US equity-focused ETFs and mutual funds have pulled close to erasing a 2023 outflow which at one point came to almost $70 billion.
Funds dedicated to US shares took in almost $10 billion over the latest weekly reporting period, according to EPFR.
It was the third large-ish inflow in four weeks. Since Nvidia’s dramatic beat and raise and the resolution of the debt ceiling standoff in D.C., US equity funds have taken in more than $61 billion on net.
It’s not possible to say, definitively, which was more important — the A.I. frenzy or the removal of the US default tail risk — but we can safely call late-May/early-June an inflection point. Outflows since then have been sparse and small, while inflows have tended to be chunky.
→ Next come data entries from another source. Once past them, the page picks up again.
Machine-learning estimates (not simulated directly)

[ML-r²SCAN+rVV10] Ba4SbPO [I4mm]: elastic constant (C11) = 70 GPa
[ML-r²SCAN with HSE06's shift] Na19.1Al12.9Hf8.4Nb4O55.7 glass (remark: a learned potential made the glass; this method failed a lab check): refractive index at 633 nm = 1.751
[ML-r²SCAN] InFe4Ti [F-43m]: elastic constant (C44) = 94.9 GPa
[ML-r²SCAN] RuIr2ZnTi4 [C2/c]: sunlight absorbed by an opaque piece = 42.5 %
[ML-r²SCAN+rVV10] Sc5Se7 [P-1]: zero point energy = 30.6 meV/atom
[ML-r²SCAN+rVV10] aluminum-indium-sulfur glass (27 at.% Al, 20 at.% In and 53 at.% S) (remark: a learned potential made the glass): mean coordination = 4.2
[ML-r²SCAN] Bi3RuV12 [Pmmm]: resistivity times mean free path along best axis = 20.5 ×10⁻¹⁶ Ω m²
[ML-r²SCAN+U] NiCa2TeO6 [I4/m]: hole mass (in the ab plane) = 1.99 m_e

ML-DFT (r2SCAN) predicts that triclinic Bi5Ti2Ta15Nb2O54 in No. 1 has a high-frequency dielectric constant ε_∞ of 5.33.
ML-hybrid DFT (HSE06) predicts that cubic Zn4B6Te12S in No. 217 has a high-frequency dielectric constant ε_∞ of 8.3.
ML-hybrid DFT (HSE06) gives rhombohedral Ba3Te2O9 in No. 166 a high-frequency dielectric constant ε_∞ of 3.51.
ML-DFT (r2SCAN) predicts that AgZn2BTe4 in P312 has a high-frequency dielectric constant ε_∞ of 8.9.
ML-hybrid DFT (HSE06) predicts that Gd4Ti3O12 in P-1 has a high-frequency dielectric constant ε_∞ of 4.49.
ML-HSE06, on the structure from r2SCAN+U predicts that rhombohedral Zn3WO6 in No. 146 has a high-frequency dielectric constant ε_∞ of 4.60.
ML-r2SCAN+U and HSE06 predicts that Y7GeW8O32 in P1 has a high-frequency dielectric constant ε_∞ of 4.73.
ML-hybrid DFT (HSE06) predicts that monoclinic Li2CoGeS4 in No. 7 has a high-frequency dielectric constant ε_∞ of 4.66.
ML-DFT (r2SCAN) gives rhombohedral NaAgCl2 in No. 166 an electronic contribution to the dielectric constant from r2SCAN of 3.12.
ML-DFT (r2SCAN) predicts that BaGaTaO5 in C2/c has a high-frequency dielectric constant ε_∞ of 4.00.
ML-hybrid DFT (HSE06) gives cubic Mg4Zn4B12SeSO24 in No. 217 a high-frequency dielectric constant ε_∞ of 3.10.
ML-r2SCAN and HSE06 gives hexagonal CaAgScS3 in No. 174 a high-frequency dielectric constant ε_∞ of 6.50.
ML-r2SCAN+U and HSE06 predicts that cubic Co4SiO8 in No. 216 has a high-frequency dielectric constant ε_∞ of 5.29.
ML-hybrid DFT (HSE06) gives monoclinic Ba3ScInSb4 in No. 9 a high-frequency dielectric constant ε_∞ of 9.5.
ML-hybrid DFT (HSE06) predicts that triclinic Ca7MgSi8N16 in No. 2 has a high-frequency dielectric constant ε_∞ of 4.24.
ML-r2SCAN and r2SCAN+rVV10 predicts that LiAgP2S6 in C2/m has a high-frequency dielectric constant ε_∞ of 5.48.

Overall, developed market equity ETFs and mutual funds took in $10.2 billion last week, the biggest haul since a $15.68 billion influx in the week to July 5.
Notably, DM flows are now positive on net for 2023.
EM equities, which have raked in cash all year, took in another $3.6 billion last week, bringing the YTD total to $73.5 billion.
Net global equity fund flows are now nearly $80 billion for the year.
Last week, I noted there’s been no real capitulation into US stocks on the flows side just yet, as outflows from long-only funds still outstrip ETF inflows. But as the figure below shows, the tide has well and truly turned.
One has to wonder if it’s just a matter of time before the unrelenting melt-up on Wall Street compels an “all-in” moment.
Still, as BofA’s Michael Hartnett noted this week, there’s been “no exodus from cash,” which has taken in nearly $105 billion in July alone.
US money market fund assets hit a new record this week near $5.5 trillion. Globally, around $8 trillion is parked on the sidelines, where it’s generally earning the highest returns in two decades.